Sunday of The Publican and Pharisee

January 23rd, 2010

Icon - Publican and PhariseeKontakion:
Let us flee from the pride of the Pharisee!
And learn humility from the Publican’s tears!
Let us cry to our Saviour,
have mercy on us, only merciful One!

Today is the Sunday of the Publican and Pharisee on the Orthodox Calendar, and therefore the beginning of the weeks of preparation for Great Lent, which in turn prepares us for Holy Week and the Great Feast of Pascha [Easter]. More information on this Sunday of the Publican and Pharisee can be found on the Greek Orthodox Archdiocese of America’s exceptionally helpful Great Lent, Holy Week and Pascha website.

Great Vespers tonight was one of a small attendance, but nevertheless a beautiful service as the theme of the repentance from the Gospel story are brought out in the hymnography; for example:

Let us not pray, brethren, Pharisee-like; for he who exalts himself shall be abased. Wherefore, let us humble ourselves before God, crying by means of fasting, with the voice of the publican, saying, God forgive us sinners.

When the Pharisee went down with empty glory, and the Publican bowed himself in repentance, they came to You alone, O Master. But the one through boasting lost his reward, and the other by his silence deserving gifts. Wherefore, by those sighs confirm me, O Christ God, since You are the Lover of mankind.


Challenging words: and the icon for the Feast [above], also shows in stark relief the humbling of those who exalt themself [the Pharisee on the left being brought low on the right] and the exalting of those who humble themself [the Publican low on the left but above on the right].
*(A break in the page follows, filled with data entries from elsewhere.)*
Calculated properties

one S atom on free-standing graphene with a single C vacancy by transition-state theory on HSE06-D3(BJ) on r2SCAN+rVV10 geometries (remark: not checked against measurements; only between two bound sites, not for getting free; rough, by a factor of ten or more; no tunnelling) => log10 k (k in s⁻¹) for crossing the sheet's penetration barrier at 25 °C, starting from the landing site -28.4, log10 k (k in s⁻¹) for crossing the sheet's penetration barrier at 400 °C, starting from the landing site -5.4
surface reaction CH3N(C)CH2_ads → CH3N(C)CH_ads + H_ads on single-crystal W(110) by rev-vdW-DF2 => TS C···H distance (bond cleavage) 1.53 angstrom, ν‡ (magnitude of the imaginary frequency, fixed slab) 1014 cm⁻¹, net QTAIM charge on the adsorbate in the transition state -1.39 e, E_ZPE(TS) − E_ZPE(IS) -0.15 eV
single gas-phase pair of neutral Cu and Hf atoms, interaction energy as a fraction of the bare internuclear repulsion, lowest state identified by scalar-relativistic r2SCAN (remark: not checked against measurements; lacks spin-orbit coupling, which matters here) => screening function at r = 1 Å 0.00468, screening function at r = 1.1 Å 0.00313, screening function at r = 1.2 Å 0.00208, screening function at r = 1.3 Å 0.00137, screening function at r = 1.4 Å 0.000900, screening function at r = 1.5 Å 0.000578
wurtzite AlN with Lu on 33.3% of the cation sites, (0001) film at -1% biaxial strain, one quasi-random Al32Lu16N48 cell by DFT-LDA (remark: the same calculation in r2SCAN+rVV10 missed its lab check) => εxx^∞ (x ⊥ c) 5.44, optical dielectric constant along the c-axis 5.62
reaction in which water breaks the Si-H bond of aqueous SiF3-H, associative route in pure H₂O, 3 explicit waters in addition to the reactants by ωB97M-V/C-PCM//B3LYP-D4 (remark: this method missed its lab check; in ωB97M-V/SMD it lies below a neighboring minimum, so is no barrier from that side) => Gibbs free energy change from the isolated reactants to the second transition state (hydrogen transfer) at 25 °C 14.0 kJ mol⁻¹
(111)-oriented CoSi2 with a bare surface ending in the atomic planes Si, Co, Si, Al atom (bonded to O and 2 C, and to Co of the surface) of intact adsorbed AlMe2(OiPr), surface coverage 0.91 nm⁻² by r2SCAN ΔSCF on r2SCAN+rVV10 geometries (remark: its lab check passed, but had no case like this; its calibration, in a metal, may not carry over; at best metastable, as a reacted form is lower) => Al 2p3/2 core-level binding energy relative to EF (calibrated against one experimental peak) 72.47 eV
the gas-phase reaction RuCp2 + SiH(NH2)3 → RuHCp + Si(NH2)3(cyclo[CHCHCHCHCH]), second reactant: a molecular model of a hydride on nitride; surface modeled: silicon nitride by ωB97X-D3(BJ) (remark: another of the model's groups binds in the highest saddle, which may lie too low) => Δ‡S at 298 K and 1 bar (singlet PES, referenced to separated reactants) -175.5 J/(mol K), ΔE_ZPE (singlet TS minus separated reactants) 3.7 kJ mol⁻¹
amorphous Si40C44H60 (SiC:H, [H] = 42 at.%), reaction Si-H + NH3 → Si-NH2 + H2 of one molecule with one Si-H bond, 3-bond average, typical sites by r2SCAN+rVV10 (remark: this method missed its lab check on reaction energies; the glass is a bond-switching model) => reaction energy (relative to the gas-phase molecule and pristine glass, by-product in the gas phase, negative if exothermic) 0.01 eV
amorphous SiO2 with 4.1 OH per nm², band of the bend of OH bonded to Si (mixed with the Si-O stretch of OH bonded to Si; motion of the slab's own bonds; the higher in wavenumber of 2 such; one mode per cell) at the reacting site before the step O-H* + SiPh(OMe)3 → O-SiPh(OMe)2* + MeOH, 1.5 nm² cell by rev-vdW-DF2 (remark: not checked against measurements; one small patch, and a learned potential made the glass; less sure, as it couples to atoms that were held) => IR intensity per cell with the field normal to the surface 87 km/mol
amorphous Al3O3N, reaction Al-O + H2O → Al-OH + H-O of one molecule with one Al-O bond, at one 1.72 Å bond picked as typical, with the attacked Al bonded to 3 O and 1 N, and the leaving O to 3 Al at angles of 109° and 144° to the bond by r2SCAN+rVV10 (remark: barely checked against measurements; a learned potential made the glass; other bonds change too; probably about 0.2 eV too low, to judge by coupled cluster on molecules; the search is unsure in glasses with a metal; the attacked bond doesn't fully break; includes a lasting rearrangement of the glass) => ΔE‡ (relative to the separated gas molecule and glass) 1.41 eV
amorphous mixed oxide of indium, gallium and zinc in the atomic proportions 3:1:2, In atom (bonded to 5 O at 2.01 to 2.26 Å), quenched structure 4, no defects by HSE06 on r2SCAN geometries (remark: such values missed their lab check, which had only other elements; a learned potential made the glass) => ¹¹⁵In nuclear quadrupole coupling constant (C_Q) -409 MHz
amorphous In-Ga-Zn oxide (In:Ga:Zn = 1:3:2), Ga atom (bonded to 4 O; 3.96 Å from the defect) at an O vacancy (charge +2; the missing O was bonded to 2 In and 2 Zn; nearest metals In at 2.0 Å, In at 2.2 Å, Zn at 2.7 Å, Zn at 3.2 Å and Zn at 3.7 Å) by LAK on r2SCAN geometries (remark: such values missed their lab check; a learned potential made the glass) => C_Q(⁷¹Ga) 14.2 MHz
gas-phase dissociation TiCp(NMe2) → Ti(NMe2) + Cp by r2SCAN-D4//ωB97X-D3(BJ) (remark: not checked against measurements; a ground state's spin is unsure) => BDE at 0 K 4.20 eV
Si–C bond cleavage in the SiC or SiCO cluster model Si(OH)3-CH2SiH3 by HF2⁻ in aqueous solution, 1 further explicit water, etchant at 1 mol/L, associative path by r2SCAN-D4/SMD//B3LYP-D4 (remark: this method missed its lab check; B3LYP-D4 and ωB97M-V disagree, so the saddle may be misplaced; with so few waters the separated reactants lie too high, so the etchant seems too reactive) => activation free energy at 25 °C (largest rise from the reactants or any earlier minimum) 122.9 kJ mol⁻¹, base-10 logarithm of the per-bond Eyring rate in s⁻¹ at 25 °C and an etchant concentration of 1 mol L⁻¹ -8.7
1,3-dimethylimidazol-2-ylidene adsorbed on hydroxylated monoclinic ZrO2(-111), with 4.5 bridging OH per nm², not dissociated, surface concentration 0.75E14 cm-2 by RPBE-D3//r2SCAN+rVV10 (remark: not checked against measurements; a bond of the surface opens) => Ead (negative values indicate attraction to the surface) -1.52 eV
the gas-phase dissociation GeCl3(O2CH) → GeCl2(O2CH) + Cl by PBE0-D3(BJ)//ωB97X-D3(BJ) (remark: not checked against measurements) => BDE at 0 K 3.71 eV
second saddle point along the reaction path for Si–O bond rupture by HCl in water-solvated Si(OSiH3)F2-OSiH3 (cluster model for SiO2), 3 further explicit waters, etchant at 1 mol/L, its parts already together, associative path; at this point: Si-Cl forms and H transfer by B3LYP-D4/C-PCM => silicon–oxygen separation along the bond to the leaving group 1.781 angstrom, absolute value of the imaginary frequency 274 cm⁻¹, bond-forming Si–Cl distance 2.576 angstrom, angle between the forming bond and the leaving-group bond 88 °
monoclinic P21/c ZrO2 with 9.38% cation-site Ca doping and 4.69% of O sites vacant for charge compensation, stress-free, Zr29Ca3O61 SQS supercell, one configuration by HSE => mean static dielectric constant at fixed strain 18.8, smallest principal static relative permittivity, strain-clamped 16.6, ε2^S (static, ε1^S ≤ ε2^S ≤ ε3^S, principal values) 19.3, highest principal static k value at fixed strain 20.5
vacancy-compensated Fe-doped Pca2₁ HfO2, Fe on 6.25% of cation sites and vacancies on 1.56% of O sites, stress-free, Hf30Fe2O63 SQS supercell, one configuration by r2SCAN+rVV10 => effective number of nearest neighbors of Fe 5.4, mean bond length of iron atoms 2.044 angstrom, effective number of nearest neighbors of Hf 6.7, mean bond length of hafnium atoms 2.126 angstrom, effective number of nearest neighbors of O 3.4, mean bond length of oxygen atoms 2.121 angstrom
cubic indium phosphide (F-43m, No. 216), Ru_In, dopant-favourable growth limit, (Δμ_Ru, Δμ_In) = (-0.78, -0.05) eV with respect to the elements by r2SCAN+rVV10 with HSE06 band edges (remark: not checked against measurements) => formation energy in the +1 charge state with the Fermi level at the valence band maximum 1.77 eV, formation energy in the 0 charge state with the Fermi level at the valence band maximum 2.66 eV, formation energy in the -1 charge state with the Fermi level at the valence band maximum 4.07 eV, midgap formation energy 2.48 eV
ordered In0.75Al0.25As (P-43m, No. 215), Zr_Al, ordered alloy by r2SCAN+rVV10 with HSE06 band edges (remark: this method missed its lab check) => q_max (stable charge states) 1 e, q_min (lowest stable charge state) 0.00 e
ionizing collision of an electron with a free RhS2 molecule producing RhS + S⁺ + 2e by CCSD(T)//ωB97X-D3(BJ) (remark: not checked against measurements; some of this molecule's thresholds have a large triples correction; a ground state's spin is unsure; a species has a lower, rearranged form) => thermodynamic threshold (T = 0 K) 13.50 eV
vapor-phase ligand metathesis of ScCl3 with SiH2Cl2 giving ScHCl2 and SiHCl3 by ωB97X-D3(BJ) => length of the new scandium–hydrogen bond in the first reaction product 1.79 angstrom, Sc–H Mayer bond order in the first product (new bond) 0.96, charge on Sc in the first product from Hirshfeld population analysis 0.71 e, newly formed Si–Cl bond distance in product 2 2.03 angstrom, Mayer bond order of the new Si-Cl bond in the second product 1.22, q_Hirshfeld(Si) in product 2 0.35 e
the reaction SiCl3* → SiCl2* + Cl* on Co/Si-terminated CoSi(100) by optB88-vdW//rev-vdW-DF2 (remark: not checked against measurements) => reaction energy for separately adsorbed reactants and products 0.19 eV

I have not been to Great Vespers for a while, and as we prepare for Great Lent, and then Holy Week and Pascha, I will, by the Grace of God, attend as many Great Vespers [followed by Bible Studies] services during this Lenten period as I am able. We had a interesting post-Vespers discussion with Father on both Abraham and the spiritual meaning of the Bible which was edifying and informative.

While, of course, the Divine Liturgy is indeed the most joyous of services, and one where we partake of the Body and Blood for our salvation and sanctification, Vespers and Matins, with their hymnography and “mood” [for want of a better word], are services I find encourage and edify me, and leave me feeling a sense of peace and joy. I do try and attend Matins as often as I can, as I find it a great help in setting my body and soul in focus on our Lord as it leads straight into the Divine Liturgy. If I arrive just in time for the Liturgy, often having been frustrated in traffic [God forgive me!] and my mind on 1001 other things, I find it takes me a while to settle in to the “spirit” of worship. Our Choir Director does a kindness to me by asking me on occasion to read some of the hymns [I dare not attempt to sing] at Matins, and I did so at Vespers tonight. A humbling request, and a privilege.

A blessed Feast Day of the Publican and Pharisee, and a blessed beginning of the journey to Great Lent, and thereafter the Feasts of Feasts, Pascha, to all.

One Step…

January 22nd, 2010

Went to lunch with two colleagues from our other office.

Broke into tears before-hand with anxiety and feelings of inferiority: spoke to a most wondrous colleague, friend, here and made a determination to go.

Almost turned around on the way there. But didn’t.

Stayed for as long as they did; mainly listening and answering as I was asked.

Came back to the office, relieved. But more tears. Same wondrous colleague came and listened and talked.

The feelings of inferiority, of not being worthy, particularly when it comes to people I greatly admire, or men in general [given previous experiences of male friends] are damn hard to shift. They are the main reason for the tears today: I simply do not feel good enough or worthy enough. But I am well aware, given I’ve carried these feelings, albeit subconsciously, for many years, that the only way to change it is to keep having experiences where I am with people who want my company, even if I cannot see a reason why they do. And, I pray and by the Grace of God, in time these positive experiences will replace the negatives, and my thinking, my beliefs about myself, can also change.